Before talking about the International, let's mention the horse that raced in the $25,000 Open Handicaps.  As I mentioned, Roosevelt was using the classified system so I will mention the classes of the horses that competed along with the drivers.  The Pacing Open Handicap that night was competed by Trenton Time (A-2, William Haughton); Toy Poodle (A-1, William Herman); Muckalee Strike (A-1, Ted Wing); Secret Service (A-1, James Marohn); Melvins Strike (JFA, Joe Marsh, Jr); Alberton (JFA, John Kopas); Millers Scout (JFA, William Gilmour).  Secret Service took the race in 1:57.3.

The lineup for the Tryotting Open Handicap was High Command (A-2, John Patterson Sr); Surrogate (A-2, John Kopas); Noble Newstime (A-2, Eddie Wheeler); Wonder Child (A-2, Hugh Parshall), Ideal Love (A-1, James Larent); Super Marrty (JFA, Herman Hylkema); Burgomeister (FFA, William Haughton) - scratched; Able Mission (FFA, George Phalen)  The race was won by Wonder Child in a shocker as he paid $30.60 to win.

Here is he field for the $250,000 Roosevelt International competed at a 1 1/4 mile (the  Challenge Cup the following week competed at 1 1/2 miles).

Horton (Canada) was Canadian owned but trained and driven by Clint Galbraith.  He was invited off a three win race streak including a stakes race at Greenwood Raceway.

Jorky (France) trained and driven by Leopold Verroken who was invited off a five rae win streak starting at the Elitlopp. He came into the International off five rae streak including victories in Denmark, France, Holland, and West Germany.  He was the morning line favorite.

Motor Mouth ( United States) was driven by Earl Cruise.  He got into the race by finishing second in the American Trotting Championship which determined the American entrants to the International. 

Parmir Brodde (Sweden) driven and trained by Karl Erik Nilsson reprented Sweden based on his performances against Jorky.  Coming into the race, he had a 1:58.2 mile rate.

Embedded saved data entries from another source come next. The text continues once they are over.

Estimates, from a fitted model

Columns: ML-estimated volume per atom V₀ [Å³]; ML-estimated Debye characteristic temperature [kelvins]; ML-estimated Young's modulus [GPa]; ML-estimated polycrystalline bulk modulus [GPa]
Ca2S is 29.2 330 48.2 42
Sm3Ge2ClO8 is 14.74 383 123 120
CeCr2Pb2C is 18.71 225 107 90
CaAlCoSi2O9 is 12.63 541 116 100
Li3VS2O2 is 15.50 377 42.8 35
V5As4 is 15.25 397 179 110
EuH3PrSO7 is 10.99 379 94 79
Ti(SO3)2 is 13.79 322 46.3 23
NiGeSe is 16.24 344 142 120
Dy2Zr2O7 is 13.15 517 232 170
monoclinic SbBr3F6 (#14) is 20.9 151 16.4 12
C15H6F3AgOS2 is 11.93 244 15.6 13
CsGe3HO7 is 14.08 353 84 57
SrAl2C2 is 14.11 657 232 120
cesium cadmium triiodide is 42.2 106 17.3 14
ZnReO3 is 10.66 455 200 200
InB3H12O3F6 is 9.94 253 16.7 13
Li3Zr2O5Cl is 12.38 500 129 90
Ba2SmAlSe5 is 29.1 218 59 43
hexagonal In0.77Ga0.23N (#186) is 14.41 425 166 140
K2Li2IrS4 is 22.0 233 36.4 27
K2CdF4 is 17.55 295 44.5 40
Li3Ca3BiP10O31 is 12.32 457 88 65
Gd2S3O12 is 13.70 364 71 57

Properties predicted by machine learning for materials that may not exist.

Crystal; Space group; Method; Effective mass of holes [m_0]
Cs4UO5; P-1; ML-r2SCAN meta-GGA; 5.7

# Estimates from a network trained on simulations for real and hypothetical materials

| Formula | Functional | Remark | Formation energy relative to the pure elements [eV/atom] |
|---|---|---|---|
| H9Nb10O5Si76 glass (ρ = 2.292 g/cm³) | ML-r2SCAN+rVV10 | a learned potential made the glass | -0.05 |
| glassy B9Co39Mn52 | ML-r2SCAN | a learned potential made the glass | 0.05 |
| amorphous Zn73Hf12In11Sn4 oxide | ML-r2SCAN+rVV10 | a learned potential made the glass | -1.93 |
| amorphous Zr56Hf39Mg5 oxynitride with 36% N | ML-r2SCAN+rVV10 | a learned potential made the glass | -2.90 |
| Nb0.73Si0.27O2.365 glass | ML-r2SCAN+rVV10 | a learned potential made the glass | -2.86 |
| Zn0.83In0.1P0.07O1.155 glass | ML-r2SCAN+rVV10 | a learned potential made the glass | -1.70 |
| In0.48Al0.39Si0.13O1.565 glass | ML-r2SCAN+rVV10 | a learned potential made the glass | -2.49 |
| amorphous B49Si28Ni23 oxide | ML-r2SCAN+rVV10 | a learned potential made the glass | -2.54 |
| amorphous Si58B27Zr15 oxynitride with 50% N | ML-r2SCAN+rVV10 | a learned potential made the glass | -1.95 |
| Sb16Se74Te10 glass | ML-r2SCAN+rVV10 | a learned potential made the glass | 0.01 |
| amorphous H51N14Sc8O27 at 1.943 g/cm³ | ML-r2SCAN+rVV10 | a learned potential made the glass | -1.37 |
| Zr0.67Bi0.33O1.835 glass | ML-r2SCAN+rVV10 | a learned potential made the glass | -2.97 |
| amorphous C75Si25 at 2.236 g/cm³ | ML-r2SCAN+rVV10 | a learned potential made the glass | 0.55 |
| amorphous Au46In32Zr22 oxide | ML-r2SCAN+rVV10 | a learned potential made the glass | -1.95 |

Then there was Ideal du Gazeau (France).  The monster of France (second choice) was driven and trained by Euguen Lefevrre and he was clearly the monster of Europe with lifetime earnings of over $1.26 million.  A winner of an elimination of the Elitlopp, he was defeated by Jorky in the Elitlopp final and a race in Copenhagen, hence the co-second favorite status.

Italy was represented by Ceox driven by Vittorio Guzzinati who raced almost primarily in Italy.  Hus last race coming into the international was a victory in Trieste in a mile rate of 2:03.

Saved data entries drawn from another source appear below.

Formula  Symmetry  Case  Method  Remark  Result
YGaₓLu₁₋ₓO₃ (x = 0.25)/KₓNa₁₋ₓTaO₃ (x = 0.5) heterostructure (substrate: CaTiO₃(001))  -  -  an ML model of a dielectric-dependent hybrid + spin-orbit coupling  this method failed a lab check  band offset VBM(YGa₀.₂₅Lu₀.₇₅O₃) − VBM(K₀.₅Na₀.₅TaO₃) 0.69 eV
As₆₃Te₂₃S₁₄ glass  -  -  ML-r²SCAN+D3  a learned potential made the glass  predicted Eg excluding tail states 1.23 eV
Ra₅Sb₂O₂  P4/mmm  at 300 kelvin  ML-r²SCAN+U  -  lattice contribution to thermal conductivity in the isotopically pure limit 0.87 W m-1 K-1
SnWTeO₈  P2  -  ML-r²SCAN  -  bulk modulus B0 118 GPa
FrNb(PO4)2  C2/m  (001) surface, from the bulk band edges  ML-r²SCAN  -  ionization potential 5.73 eV
Ba₂Pt₂Zn  C2/c  -  ML-r²SCAN  -  plasma energy 2.49 eV
Ni  Fm-3m  dilute Rh solute  ML-r²SCAN  -  heat of solution ΔH_sol from the pure element 0.18 eV
HfZrO₄  P1̄  F_O  ML-r²SCAN with HSE06 band edges  further charges may be stable  (+/0) CTL above the VBM 4.96 eV
Sr  Fm3̄m  single tin impurity atom  ML-r²SCAN  -  heat of solution ΔH_sol from the pure element -1.28 eV
Ba₆Ac₃Np₃Ga₇P₃O₂₂ (0 1 0)  Cmcm  -  ML-r²SCAN  -  meta-GGA (r2SCAN) adsorption energy for *O -0.32 eV
WSi₂(101) (I4/mmm)/SiC(111)B (F4̄3m)  -  -  ML-r²SCAN+rVV10  this method failed a lab check  ideal work of separation (W_sep) 3.67 J/m^2
Na₂CuP₂O₇  P2₁/c  -  ML-r²SCAN+U and HSE06  -  high-frequency dielectric constant 2.45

Arin Baritono represented Argentina.  The Argentine bred horse has been doing his racing in the United States primarily at Pompano and was driven by George Hap Jr.  Admittedly he had done little in the United States but had one nine of ten races in Argentina as a two year old. 

 So How did the 1981 International unfold?  The late Jack E Lee gives us the call.

Ideal du Gazeau was the winner for the mile and the quarter in a time of 2:32.3 (:31.3, 1:02.2, 1;32.3, 2:02.4) holding off fellow French horse Jorky with Sweden's Pamir Broddee finishing third.

If you noticed the replay, you can see how exciting racing over the half mile can be with horses racing more like they did in the International.

There were a few more internationls held between Roosevelt and Yonkers which then cancelled the races due to financial concerns.  It would be great if someone could find a way to bring back international racing to the states.        

1 comment:

Anonymous said...

Jimmy Larente's trotter's name was Idle Love, not Ideal Love.